** What the task asks **
According to the forum thread on VFP date errors, which version of VFP were the old programs written in?

We have some old programs written in VFP 9.0 SP2 and when a date > 12/31/24, say 01/01/2025 in the date dialog screen the program is returning an error can't find date 1/1/1925.

I saw posts about adding a century settings in windows with no results.

Any ideas would be greatly appreciated,

Thanks,
coorsman!
 
One thing to check is the SET ROLLOVER setting. If you have the source and can recompile, you can change that to something higher. You might be able to change it via a CONFIG.FPW file, if the program does not then override it.
 
For cases of short dates I have programmed a ROLLOVER setting that rolls with the time, i.e. to YEAR(DATE())%100+/-offset. But for sake of no problems with dates, SET CENTURY ON and don't work with short dates, it's just stupid since we had the Y2K problem that should be in any programmers mind to not spare 2 digits here.
 
Just to be clear, the correct syntax is:

Code:
SET CENTURY TO c ROLLOVER y

where c is the century and y is the rollover year.

This only applies for dates that are entered with a two-digit year. The command takes precedence over SET CENTURY ON/OFF.

** Dataset records **

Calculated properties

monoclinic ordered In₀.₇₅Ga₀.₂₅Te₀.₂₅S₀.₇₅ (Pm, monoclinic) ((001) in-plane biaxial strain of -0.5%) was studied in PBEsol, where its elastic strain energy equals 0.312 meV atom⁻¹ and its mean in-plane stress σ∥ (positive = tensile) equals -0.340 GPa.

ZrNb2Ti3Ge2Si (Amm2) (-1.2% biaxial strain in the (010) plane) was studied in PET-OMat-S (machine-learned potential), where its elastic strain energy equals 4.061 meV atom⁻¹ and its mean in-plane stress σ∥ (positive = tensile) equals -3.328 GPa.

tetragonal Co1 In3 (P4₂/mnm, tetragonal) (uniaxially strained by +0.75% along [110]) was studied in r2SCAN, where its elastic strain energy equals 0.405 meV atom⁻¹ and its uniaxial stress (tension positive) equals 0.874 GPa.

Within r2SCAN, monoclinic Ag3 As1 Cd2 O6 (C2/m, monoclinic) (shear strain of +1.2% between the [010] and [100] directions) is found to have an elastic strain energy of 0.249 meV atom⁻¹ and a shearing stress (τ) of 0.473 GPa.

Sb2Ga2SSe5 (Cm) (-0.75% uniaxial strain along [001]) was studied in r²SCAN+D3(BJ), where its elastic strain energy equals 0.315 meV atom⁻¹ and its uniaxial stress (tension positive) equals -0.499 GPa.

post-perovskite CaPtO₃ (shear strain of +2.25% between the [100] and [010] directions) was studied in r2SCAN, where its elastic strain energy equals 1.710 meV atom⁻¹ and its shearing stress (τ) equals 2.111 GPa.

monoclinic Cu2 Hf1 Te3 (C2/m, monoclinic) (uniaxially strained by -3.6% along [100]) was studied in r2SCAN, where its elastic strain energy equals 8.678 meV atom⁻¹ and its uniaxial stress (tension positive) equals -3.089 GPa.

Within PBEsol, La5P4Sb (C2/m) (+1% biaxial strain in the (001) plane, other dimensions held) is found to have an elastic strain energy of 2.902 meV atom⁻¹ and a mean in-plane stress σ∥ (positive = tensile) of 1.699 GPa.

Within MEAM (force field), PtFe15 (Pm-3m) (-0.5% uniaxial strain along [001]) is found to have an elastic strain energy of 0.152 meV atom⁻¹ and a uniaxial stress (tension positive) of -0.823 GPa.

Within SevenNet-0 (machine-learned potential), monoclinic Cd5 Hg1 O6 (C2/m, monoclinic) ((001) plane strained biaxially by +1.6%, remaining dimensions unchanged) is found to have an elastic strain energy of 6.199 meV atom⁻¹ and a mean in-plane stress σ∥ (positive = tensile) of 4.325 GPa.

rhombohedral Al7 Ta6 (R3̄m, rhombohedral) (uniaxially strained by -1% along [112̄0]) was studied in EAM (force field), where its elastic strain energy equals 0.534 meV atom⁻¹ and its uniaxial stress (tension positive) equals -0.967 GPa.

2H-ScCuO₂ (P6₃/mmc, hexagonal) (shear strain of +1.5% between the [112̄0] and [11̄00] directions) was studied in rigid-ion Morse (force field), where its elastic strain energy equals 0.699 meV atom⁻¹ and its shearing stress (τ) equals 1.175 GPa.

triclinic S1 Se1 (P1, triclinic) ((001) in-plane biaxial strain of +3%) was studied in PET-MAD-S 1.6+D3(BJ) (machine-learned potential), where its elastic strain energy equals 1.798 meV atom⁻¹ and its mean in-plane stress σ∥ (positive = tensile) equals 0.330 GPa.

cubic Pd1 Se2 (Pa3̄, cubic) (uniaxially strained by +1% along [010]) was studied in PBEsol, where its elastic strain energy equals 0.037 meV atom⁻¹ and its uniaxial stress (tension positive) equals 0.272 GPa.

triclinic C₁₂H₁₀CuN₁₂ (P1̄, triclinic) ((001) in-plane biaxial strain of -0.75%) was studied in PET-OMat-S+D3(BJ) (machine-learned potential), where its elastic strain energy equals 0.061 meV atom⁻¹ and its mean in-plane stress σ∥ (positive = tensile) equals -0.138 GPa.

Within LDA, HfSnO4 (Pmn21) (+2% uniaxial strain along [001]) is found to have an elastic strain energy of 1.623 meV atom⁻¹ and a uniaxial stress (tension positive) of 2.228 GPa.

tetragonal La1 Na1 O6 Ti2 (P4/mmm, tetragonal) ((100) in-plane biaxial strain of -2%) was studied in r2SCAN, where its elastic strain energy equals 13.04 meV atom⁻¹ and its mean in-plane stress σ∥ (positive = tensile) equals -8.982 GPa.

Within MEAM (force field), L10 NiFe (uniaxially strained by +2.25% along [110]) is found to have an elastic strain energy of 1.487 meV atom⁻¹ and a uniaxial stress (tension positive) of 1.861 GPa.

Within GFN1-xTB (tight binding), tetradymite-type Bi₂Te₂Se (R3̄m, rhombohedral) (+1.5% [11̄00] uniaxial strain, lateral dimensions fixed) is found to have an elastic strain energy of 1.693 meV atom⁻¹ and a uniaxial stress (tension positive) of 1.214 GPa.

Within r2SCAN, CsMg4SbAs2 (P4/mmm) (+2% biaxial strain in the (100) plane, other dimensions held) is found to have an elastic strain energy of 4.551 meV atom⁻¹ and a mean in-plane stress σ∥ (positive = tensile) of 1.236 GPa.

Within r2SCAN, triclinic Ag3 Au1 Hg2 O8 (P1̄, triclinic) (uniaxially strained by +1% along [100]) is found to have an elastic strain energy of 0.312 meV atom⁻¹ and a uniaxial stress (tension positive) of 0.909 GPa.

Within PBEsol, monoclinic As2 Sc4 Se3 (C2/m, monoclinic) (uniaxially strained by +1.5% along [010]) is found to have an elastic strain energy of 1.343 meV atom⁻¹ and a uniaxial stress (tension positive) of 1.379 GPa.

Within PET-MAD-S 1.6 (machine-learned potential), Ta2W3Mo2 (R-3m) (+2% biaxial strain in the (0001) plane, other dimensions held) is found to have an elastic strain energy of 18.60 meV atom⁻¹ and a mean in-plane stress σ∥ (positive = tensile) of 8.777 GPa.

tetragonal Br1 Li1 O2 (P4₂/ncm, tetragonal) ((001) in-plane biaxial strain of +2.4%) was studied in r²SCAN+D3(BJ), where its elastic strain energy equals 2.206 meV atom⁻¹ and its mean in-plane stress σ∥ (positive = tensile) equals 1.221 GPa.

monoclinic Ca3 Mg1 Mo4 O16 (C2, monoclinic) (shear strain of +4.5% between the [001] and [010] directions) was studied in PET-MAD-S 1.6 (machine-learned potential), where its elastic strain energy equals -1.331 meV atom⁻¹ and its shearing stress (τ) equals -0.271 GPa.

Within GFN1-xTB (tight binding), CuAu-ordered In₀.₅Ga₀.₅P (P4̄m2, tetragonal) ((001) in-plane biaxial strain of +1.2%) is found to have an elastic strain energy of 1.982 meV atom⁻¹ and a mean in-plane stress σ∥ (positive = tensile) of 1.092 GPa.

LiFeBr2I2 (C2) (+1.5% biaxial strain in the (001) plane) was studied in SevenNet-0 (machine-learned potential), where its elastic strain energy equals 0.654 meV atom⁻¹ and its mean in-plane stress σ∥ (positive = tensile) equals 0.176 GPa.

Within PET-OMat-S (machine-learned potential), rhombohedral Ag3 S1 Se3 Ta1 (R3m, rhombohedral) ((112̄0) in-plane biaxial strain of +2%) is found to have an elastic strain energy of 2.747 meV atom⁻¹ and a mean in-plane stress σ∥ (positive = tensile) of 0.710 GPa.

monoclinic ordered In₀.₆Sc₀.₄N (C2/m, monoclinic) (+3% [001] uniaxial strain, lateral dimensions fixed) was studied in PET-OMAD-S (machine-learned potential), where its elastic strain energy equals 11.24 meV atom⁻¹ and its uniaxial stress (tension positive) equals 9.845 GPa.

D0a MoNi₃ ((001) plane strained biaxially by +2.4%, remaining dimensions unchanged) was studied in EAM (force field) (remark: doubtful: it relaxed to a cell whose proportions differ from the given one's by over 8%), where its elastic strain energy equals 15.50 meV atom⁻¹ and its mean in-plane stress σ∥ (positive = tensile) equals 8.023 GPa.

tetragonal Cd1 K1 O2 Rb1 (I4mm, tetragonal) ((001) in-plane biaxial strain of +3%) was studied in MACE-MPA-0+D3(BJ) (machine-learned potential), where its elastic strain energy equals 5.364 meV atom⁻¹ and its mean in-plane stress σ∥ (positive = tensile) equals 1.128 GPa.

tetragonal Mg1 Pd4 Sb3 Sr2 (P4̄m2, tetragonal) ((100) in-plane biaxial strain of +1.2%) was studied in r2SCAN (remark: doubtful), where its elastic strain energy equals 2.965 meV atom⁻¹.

** Solution for this problem **
VFP 9.0 SP2